[[ DOCUMENT SEGMENT open ]]

Some languages do have very free syntax even without case marking (and with very weak other strategies of disambiguating) - a language can rely fairly well on things like the meaning of a verb (a clause along the line of 'a taxman stole the bike' is quite unlikely to, in any serious setting, have the bike stealing the taxman - and many languages simply just use this knowledge.)
Cases don't really offer much different from what adpositions offer, except maybe the option of introducing congruence (but e.g. many Russian verbs with prefixes have something along the lines of adpositional congruence with the verb). Congruence of course increases the amount of redundance, which is useful. (Or else languages probably wouldn't have systematic ways of encoding redundant bits of information every here and there). Most Biblical Hebrew prepositions don't differ much from case, in that they affix to the noun.
Cases likewise lack the option of using a case marker intransitively (unless you use some kind of dummy pronoun or whatever to carry intransitive case). Of course, not all grammarians recognize the term "intransitive adposition", but I think the term makes sense. Read
http://www.abc.net.au/radionational/pro ... on/3521076 - although one can disagree on whether what he found properly is an intransitive adposition (or something more like an omitted adposition), the idea of calling adpositions without explicit objects intransitive makes a great deal of sense. Such do lend the language a new dimension of reuse.
Some languages permit coordination of adpositions:
around and beyond X
with or without Y
This is not permitted, normally, with cases, although I bet some language that normally is described as having cases has come up with a clever way around that (maybe something like house.at and.in?, house.at dummypronoun.in, whatever)
Many languages permit coordination where different surface cases are demanded, e.g. some languages that have verbs that require objects in other cases than accusative can permit two verbs that require different cases from each other to take one common object according to some resolution strategy. (same goes for adpositions that govern some case.)
In the case of adpositions and verbs governing some case, this does increase the redundance a bit - if there's ten verbs that demand an object in the allative, and you hear an object in the allative - but you only hear half the verb, it's likely your mind can puzzle together what was said without you ever knowing your mind in fact did exactly that. OTOH, adpositions and other things may also contribute to such redundance. (same redundance thing goes with prepositions - if all prepositions denoting direction use accusative and all denoting location use locative, and you miss the preposition but hear the case, you got pretty much of the message already!)
Of course, adpositions or verbs governing cases is a kind of congruence as well, although less obviously than e.g. nouns and their adjectives taking the same case.
So what can we do with case or adpositions? We can encode information about participants in a verb phrase - does the subject act of its own volition, is the object wholly affected, is the object/subject definite, what kinds of participants are there (here, English kind of has syntactic case - subject, indirect object and direct object; other languages slice this up differently, some entirely even merging direct and indirect objects, some having the transitive subject distinct from a merged intransitive subject and transitive object.)

[[ DOCUMENT SEGMENT closed ]]

In the text on cases and adpositions, how are most Biblical Hebrew prepositions said to resemble case?

[[ PROVIDED RECORDS open ]]

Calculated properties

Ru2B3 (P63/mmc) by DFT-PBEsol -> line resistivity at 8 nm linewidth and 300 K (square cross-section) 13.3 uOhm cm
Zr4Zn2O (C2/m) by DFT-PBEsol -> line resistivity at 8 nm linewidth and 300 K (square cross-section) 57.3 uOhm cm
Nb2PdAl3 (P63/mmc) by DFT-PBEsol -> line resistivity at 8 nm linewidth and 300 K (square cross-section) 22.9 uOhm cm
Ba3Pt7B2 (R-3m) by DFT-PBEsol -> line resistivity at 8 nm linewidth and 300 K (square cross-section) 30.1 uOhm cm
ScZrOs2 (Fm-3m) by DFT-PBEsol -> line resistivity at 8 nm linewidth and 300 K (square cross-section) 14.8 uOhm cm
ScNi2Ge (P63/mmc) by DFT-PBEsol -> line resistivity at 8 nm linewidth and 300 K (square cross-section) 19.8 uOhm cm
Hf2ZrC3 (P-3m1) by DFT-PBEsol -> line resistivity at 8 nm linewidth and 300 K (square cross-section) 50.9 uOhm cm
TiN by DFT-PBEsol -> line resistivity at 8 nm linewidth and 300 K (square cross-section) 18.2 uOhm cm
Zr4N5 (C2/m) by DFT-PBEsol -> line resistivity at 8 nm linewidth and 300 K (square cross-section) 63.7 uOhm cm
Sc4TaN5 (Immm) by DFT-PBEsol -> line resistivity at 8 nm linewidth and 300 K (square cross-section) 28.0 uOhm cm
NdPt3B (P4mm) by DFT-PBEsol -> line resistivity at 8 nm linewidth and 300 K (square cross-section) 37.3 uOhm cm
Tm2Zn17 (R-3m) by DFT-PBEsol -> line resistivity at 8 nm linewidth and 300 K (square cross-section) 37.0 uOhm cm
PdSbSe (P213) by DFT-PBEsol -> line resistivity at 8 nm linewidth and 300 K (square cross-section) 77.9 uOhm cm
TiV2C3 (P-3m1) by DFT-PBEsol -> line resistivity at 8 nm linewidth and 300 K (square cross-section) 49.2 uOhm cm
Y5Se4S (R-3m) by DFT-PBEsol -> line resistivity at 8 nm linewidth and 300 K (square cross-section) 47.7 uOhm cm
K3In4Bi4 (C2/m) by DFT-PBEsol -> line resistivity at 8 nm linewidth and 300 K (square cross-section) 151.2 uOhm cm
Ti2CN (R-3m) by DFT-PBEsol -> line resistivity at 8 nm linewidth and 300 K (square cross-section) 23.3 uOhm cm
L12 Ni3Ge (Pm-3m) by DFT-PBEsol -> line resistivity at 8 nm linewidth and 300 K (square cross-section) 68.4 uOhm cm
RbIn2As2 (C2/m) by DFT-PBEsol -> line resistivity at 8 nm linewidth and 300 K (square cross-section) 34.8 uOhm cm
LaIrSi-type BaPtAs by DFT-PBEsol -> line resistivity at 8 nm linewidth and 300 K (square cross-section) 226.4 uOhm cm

[[ PROVIDED RECORDS closed ]]

WRITTEN RESPONSE >>
They affix to the noun.